After all, the shooter in Sutherland Springs was a dishonorably discharged Air Force veteran who shouldn’t have been able to purchase a firearm, yet his prohibited status never came up in NICS. Making sure all the names that are supposed to be in there are actually in there might do a good bit to dissuade people from trying to buy.

However, actually prosecuting those who do try it might do even more, though there is one problem with Kennedy’s proposal. As it currently stands, there’s no way for anyone other than FFLs and law enforcement to check the NICS system. That means that if you don’t know you’re prohibited by law from buying a gun, you might not realize it until you’ve been denied, and at that point, you’ve already committed a criminal offense. As Cam pointed out a few weeks ago, this isn’t a hypothetical situation, but a very real problem covered by the York Daily Record in Pennsylvania back in 2018.

Defense attorneys who’ve handled these cases in York County said most of those getting charged with this crime are often just making an honest mistake on the background check forms. The questions that appear to trip up the most people are whether they’ve been convicted of a crime that could have carried a sentence of more than one year in jail, or if they’ve ever been involuntarily committed.

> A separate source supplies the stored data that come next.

At the DFT (LDA) level, a two-dimensional crystal of Mo2S3Se (remark: doubtful) shows a hole mass (harmonic mean over directions) of 3.566 m_e.

According to HSE06@PBE, O incorporated on the N sublattice (site 2 of 2) in B3C6PN2 in P1, no. 1 (1 of 8 replaced) (remark: doubtful) has a calculated widest gap near the Fermi level of 1.224 eV.

Experimentally, ZrN (Fm-3m) has a volume of 11.99 Å³/atom (diffraction). According to DFT-r2SCAN, B1 zirconium nitride has a volume of 12.1 Å³/atom.

According to PBE+D3, a two-dimensional crystal of Bi2SSe2 in R-3m, no. 166 (2-layer) has an electron affinity of 5.32 eV.

At the PW91 level, a (010)-oriented surface of NbHfN2 in C2/m, no. 12 (7.7-Å-thick slab) shows a density of states within about 0.2 eV of the Fermi level of 0.609 states/eV per atom.

At the DFT-r2SCAN level, a (001)-oriented surface of NiPd2IrGe2 in P-4m2, no. 115 (19.1-Å-thick slab) shows a calculated band gap of 0.00 eV.

At the DFT-PBE level, a (11-20)-oriented surface of GeSiC in P3m1, no. 156 (8.3-Å-thick slab) shows a mean distance to the nearest neighbour of 1.939 Å, a distance between the film's outermost nuclei of 9.215 Å and a shortest distance between two atoms of 1.826 Å.

At the PBE0@PBE level, In2Tl2IClBr2 in P4mm, no. 99 shows a calculated band gap of 2.77 eV.

According to DFT (LDA), a two-dimensional crystal of orthorhombic germanium selenide (1 monolayer) has a cleavage energy of 0.43 J/m2.

According to DFT-PBE, the (001) surface of RhO2 in P42/mnm (7.8 Å film) has a calculated band gap of 0.00 eV.

According to DFT-PBE, a neutral Li interstitial defect in VInC2 in P3m1, no. 156 (cell size N_atoms = 36) (remark: doubtful: the moment doesn't fit the electron count, so bands are partly filled on this k-mesh) has a net spin moment of the cell of 0.556 μB and a largest spin moment on one atom of 0.053 μB.

At the DFT (LDA) level, a neutral Ga vacancy defect in wurtzite gallium nitride (N-rich limit, 36-atom supercell) (remark: doubtful: it includes the strain energy of another functional's geometry) shows a formation energy of 6.87 eV.

According to DFT (LDA), a two-dimensional crystal of CdCl2-type cobalt chloride in R-3m, no. 166 (3-layer) has a cleavage energy of 0.24 J/m2.

At the DFT-r2SCAN level, a two-dimensional crystal of GaInSeTe in P3m1, no. 156 (1 monolayer) (remark: doubtful) shows an ionization potential of 6.17 eV.

Experimentally, bulk InSe (rhombohedral, R3m) has a smallest direct gap of 1.35 eV. According to DFT (LDA), a two-dimensional crystal of 3R-indium monoselenide (1 monolayer) has a calculated smallest direct gap of 1.549 eV.

At the DFT-PBEsol level, Ta substituting for Hf (site 1 of 2) in Ti3Hf2C2N3 in R3m (1 in 8) shows a lattice constant a of 3.095 Å, a lattice constant c of 37.62 Å, a mean distance from the doped site to its 6 nearest neighbours of 2.204 Å and a change in volume per atom of -0.533 %.

According to revPBE+D3(BJ), neutral antisite Te on the Bi sublattice (site 2 of 2) in Bi4PbTe7 in P-3m1, no. 164 (36-site supercell, all Δμ = 0 relative to the elemental phases) (remark: doubtful: it includes the strain energy of another functional's geometry) has a formation energy of 1.45 eV.

At the DFT-PBEsol level, a (110)-oriented surface of α-tin (film thickness: 11.6 Å, termination: H) shows a distance between the film's outermost nuclei other than H of 9.118 Å and a shortest distance between two atoms other than H of 2.800 Å.

According to MS2, a two-dimensional crystal of Ga4TeSeS2 in Cm, no. 8 (1 monolayer) has a hole mass (harmonic mean over directions) of 0.209 m_e.

According to DFT-PBEsol, Ga2InScO6 in R3, no. 146 has an elastic constant C13 of 130.2 GPa, an elastic constant C33 of 276.0 GPa and an elastic constant C44 of 74.26 GPa.

At the SevenNet-0 (machine-learned potential) level, the (001) surface of anatase HfO2 in I41/amd (10.6 Å film) shows a surface energy of 1.26 J/m2.

According to DFT-PBEsol, a (110)-oriented surface of NbTaTiC3 in I4mm, no. 107 (6.7-Å-thick slab) has a density of states within about 0.2 eV of the Fermi level of 0.242 states/eV per atom.

According to HSE06@PBE, a (001)-oriented surface of GeSiO4 in P21/c, no. 14 (7.0-Å-thick slab) has an ionization potential of 8.52 eV.

At the DFT-PBE level, a (100)-oriented surface of NbSiAs in P4/nmm, no. 129 (8.7-Å-thick slab) (remark: doubtful: it includes the strain energy of another functional's geometry) shows a surface energy of 1.89 J/m2.

According to DFT-PBEsol, ZnAl3 in P63/mmc, no. 194 has a volume of 16.0 Å³/atom.

According to PBE+D3(BJ), a sheet of 3R-MoSSe in R3m (1 layer) has a mean distance to the nearest neighbour of 2.447 Å, a height between the outermost atoms of 3.245 Å and a lattice constant a of 3.216 Å.

Measurements on ZnLi (Fd-3m) find a volume of 15.14 Å³/atom (diffraction). At the PET-OMAD-S (machine-learned potential) level, ZnLi in Fd-3m, no. 227 shows a volume of 13.9 Å³/atom.

At the DFT (LDA) level, Ga substituting for Ge in a sheet of GeSc2Te4 (1 in 4) (remark: doubtful) shows a net spin moment of the cell of 0.000 μB and a largest spin moment on one atom of 0.000 μB.

According to DFT (LDA), CuAuSn in I4/mmm has a volume of 17.3 Å³/atom.

According to DFT-r2SCAN, a (110)-oriented surface of In4Au in Ccce, no. 68 (5.6-Å-thick slab) has a work function of 4.13 eV.

According to DFT-PBE, ZnGe2O5 in Cmcm, no. 63 (remark: doubtful) has a hole mass (harmonic mean over directions) of 1.302 m_e.

According to PET-OMat-S (machine-learned potential), L12 Fe3Ga in Pm-3m has a formation energy of -0.12 eV/atom.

Simulation summary

compound; symmetry; system; theory; remark; result
otherwise H-passivated C(111) diamond surface; -; "reaction C2H2(g) → C2H2* (addition to dangling bonds; one C atom bonds to each site) at two neighbouring top atoms (bare C and bare C), slab model with a 0.88 nm² lateral cell"; r2SCAN+rVV10; "not checked against measurements; a structure isn't fully relaxed; its electronic state is in doubt"; "adsorption energy before reaction (negative if bound) -0.19 eV; reaction energy (from the separated reactants to the product) -4.30 eV"
non-crystalline TiO2; -; one Ar atom, at the minimum-energy site of one simulation cell, centre 2.34 Å from the closest atom of the guest-free glass, closest contact Ar···O = 2.63 Å; r2SCAN on r2SCAN+rVV10 geometries; "not checked against measurements; a learned potential made the glass"; solution energy (from the free gas, negative if bound) 1.36 eV
the aqueous cleavage of the Si-O bond of SiF3-OSiH3 (a cluster model of SiO2) by HF with HCl; -; 3 further explicit waters, etchant at 1 mol/L, its parts already together, associative path; ωB97M-V/SMD//B3LYP-D4; "this method missed its lab check; the change with temperature is unreliable"; "Gibbs energy barrier at 80 °C (largest rise from the reactants or any minimum reached first) 50.6 kJ/mol; log10 of the Eyring rate per bond in s⁻¹ (80 °C, 1 mol/L of preassociated etchant) 5.4"
Si(100)-(2×1):F with one F per dimer atom; -; etch step (*Si)2(*SiF)SiF + CF2(g) → (*Si)2SiF-CF2-*SiF (CF2 inserting into the Si-Si dimer bond), simulation box with 1.18 nm² in-plane area; rev-vdW-DF2//r2SCAN+rVV10; not checked against measurements; "adsorption energy before reaction (negative if bound) -0.28 eV; reaction energy (from the separated reactants to the product) -2.50 eV"
monoclinic zirconia; P2_1/c; V_O center, net charge 0, at the O lattice position having 4 Zr atoms 2.15 to 2.27 Å away; r2SCAN meta-GGA; such values missed their lab check; "initial-state O 1s binding-energy shift from the perfect crystal (one atom 2.5 Å from the defect's centre, the lower in value of 2 sorts there) 0.08 eV; initial-state O 1s binding-energy shift from the perfect crystal (one atom 2.5 Å from the defect's centre, the higher in value of 2 sorts there) 0.18 eV; initial-state O 1s binding-energy shift from the perfect crystal (mean over 2 atoms 2.6 Å from the defect's centre) 0.10 eV; initial-state O 1s binding-energy shift from the perfect crystal (one atom 2.7 Å from the defect's centre) 0.05 eV; initial-state O 1s binding-energy shift from the perfect crystal (one atom 2.9 Å from the defect's centre) -0.01 eV; initial-state O 1s binding-energy shift from the perfect crystal (mean over 2 atoms 3.0 Å from the defect's centre) 0.03 eV"
OH-terminated amorphous Al2O3 (7.2 OH nm⁻²); -; reaction aniline → NHPh* + H* (by N-H scission), 1.11 nm² of surface per supercell; r2SCAN+rVV10; "one patch of a glass that a learned potential made; other bonds change too; the slab has a lower form"; "Bader charge of the reacting Al atom at the transition state 2.59 e; Bader charge of the reacting O atom at the transition state -1.59 e; Bader charge of the reacting N atom at the transition state -1.40 e; Bader charge of the reacting H atom at the transition state 0.57 e"
NH3-induced Ge-H cleavage in GeH(GeH3)2-H (Ge cluster model, aqueous); -; adduct-free direct pathway, 1 M etchant, 3 added explicit waters; ωB97M-V/C-PCM//B3LYP-D4; "this method missed its lab check; no saddle was found, so a constrained structure stands in for it"; Gibbs energy of the first transition state relative to the separated reactants (Ge-N forms and Ge-H breaks, 25 °C) 180.9 kJ/mol
bare Rh(111); -; B atom (bonded to 3 H, and to 3 Rh of the surface) of intact adsorbed BH3, coverage 1.01 per nm²; r2SCAN on r2SCAN+rVV10 geometries; -; "Bader charge of B (ground state) 1.18 e; Bader charge of B (with the core hole, counting its charge) -0.33 e; adsorbate's gain of Bader electrons with the core hole (which overstates the charge transfer) 1.15"
amorphous In-Ga-Zn oxide (In:Ga:Zn = 2:1:1); -; O atom (bonded to 3 In at 2.02 to 2.14 Å), defect-free, quenched sample 2; LAK on r2SCAN geometries; "such values missed their lab check; a learned potential made the glass; the sign means little, as η is near 1"; quadrupole coupling C_Q of ¹⁷O 4.95 MHz
the reaction Ni(EtCp)* → Ni(cyclo[C(CHCH3)CHCHCHCH])* + H* on Si-terminated NiSi2(111); -; -; r2SCAN+rVV10//rev-vdW-DF2; the same calculation in rev-vdW-DF2 missed its lab check; activation barrier from the adsorbed reactant 0.99 eV
Ru2Si; Pnma; Si_i center; r2SCAN + defect scattering theory; "not checked against measurements; a host atom left its site as it relaxed; may depend on the cell's size"; "residual resistivity in the dilute limit (averaged over directions) 80.4 μΩ cm per at.%; residual resistivity in the dilute limit (along a) 104 μΩ cm per at.%; residual resistivity in the dilute limit (along b) 47.4 μΩ cm per at.%; residual resistivity in the dilute limit (along c) 89.5 μΩ cm per at.%"
[Mg(OH)(H2O)5]⁺(aq) = [Mg(OH)2(H2O)4](aq) + H⁺(aq); -; -; PBE0-D3(BJ)/SMD//B3LYP-D4 with 12 explicit outer waters; "the same calculation in ωB97M-V/SMD missed its lab check; the method's mean absolute error on like measurements is 2.2 log units"; pKa at 25 °C 11.4
the aqueous cleavage of the Si-Si bond of Si(BH3⁻)(SiH3)(OH)-SiH3 (a cluster model of silicon with boron) by water; -; 3 further explicit waters, in pure water, direct path with no adduct; ωB97M-V/C-PCM//B3LYP-D4; this method missed its lab check; "Gibbs energy of the reactant complex relative to the separated reactants (25 °C) 13.0 kJ/mol; Gibbs energy of the first transition state relative to the separated reactants (Si-O forms and Si-Si breaks, 25 °C) 111.8 kJ/mol; Gibbs energy of the intermediate relative to the separated reactants (with the bond broken and a new group on the center, 25 °C) 92.1 kJ/mol; Gibbs energy of the product complex relative to the separated reactants (25 °C) -79.0 kJ/mol"
an antiparallel bilayer of SnS2 on HfS2 in AbC AcB stacking; -; sites lettered from the bottom, anions in capitals, strained to a common lattice; optB86b-vdW; not checked against measurements; "valence band maximum relative to the vacuum above -6.537 eV; conduction band minimum relative to the vacuum above -5.364 eV"
the asymmetric 53° grain boundary (12 -10 -2 3)/(-4 -6 10 13) in hcp Ru; -; -; DFT (PBEsol); not checked against measurements; grain boundary energy 2.18 J/m²
zincite (zinc oxide); -; Pd_Zn center, N↑ − N↓ equivalent to 2 μB at q = 0 and 1 μB at q = -1; r2SCAN meta-GGA; "one charge would lose its carrier to a band; such values missed their lab check"; "relaxation energy (charge 0, from the geometry of charge -1) 0.94 eV; Huang Rhys factor (charge 0, from the geometry of charge -1) 39; effective phonon energy (charge 0, along the 0/-1 configuration coordinate) 21 meV; effective phonon energy (charge -1, along the 0/-1 configuration coordinate) 16 meV; emission width at 0 K (hole capture at charge -1) 0.36 eV"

“I have yet to see any of my cases where the person was intentionally trying to deceive the system,” said Mike Fenton, an attorney in York County.

Farley Holt, a defense attorney in York, said those who were sentenced to minimal jail time or probation in the past do not think much about the question. Sometimes, the conviction at issue was from 20 years ago, he said.

It’s a “one-size-fits-all law,” he said. But the problem, Holt said, is that someone who was involuntarily committed as a teenager is put in the same category as a person who did 10 years in state prison for attempted murder.

In Pennsylvania, background checks are not required in private transfers of rifles or shotguns, and do not happen if a weapon is bought illegally. For the most part, Holt said, these are people who do not realize they can’t own a gun, and they’re trying to get one the “right way.”

To Joe Gothie, a defense attorney in York, the fact that sale or transfer of firearms is a felony does not give the whole picture.

The offense gravity score, one of the factors that’s used in the sentencing guidelines, is an eight on a one-to-14 scale. That means sale or transfer of firearms is rated the same as homicide by vehicle while driving under the influence, or theft of more than $100,000.

“The penalties are so extremely serious immediately,” Gothie said. “Someone who legitimately just screwed up, do they deserve to go to state prison over it?”

As it stands, few people are ever prosecuted for trying to buy a firearm while prohibited from doing so, and we need to make sure that those who are being prosecuted deserve it. While I’m fine with rolling back every gun law in this country, I also think if you’re going to say some people are prohibited from even trying to buy a firearm, then you need to follow that through.

Especially before you tell me that our problem in this country is that our gun laws are too lax. Sorry, that ain’t gonna fly when the party saying it tends to vote against measures meant to shore up existing laws.

Kennedy’s proposal is something Republicans should counter gun control with, though the idea would be even stronger if it included a way for individual gun buyers to check on their status before an FFL submits their Form 4473 to the NICS system. Make the Democrats explain why it’s bad to arrest felons who try to buy a gun from a licensed dealer, but make sure that people who make an innocent mistake don’t end up caught up in a prosecutorial nightmare.

The question is, does the GOP have the spine to actually do that?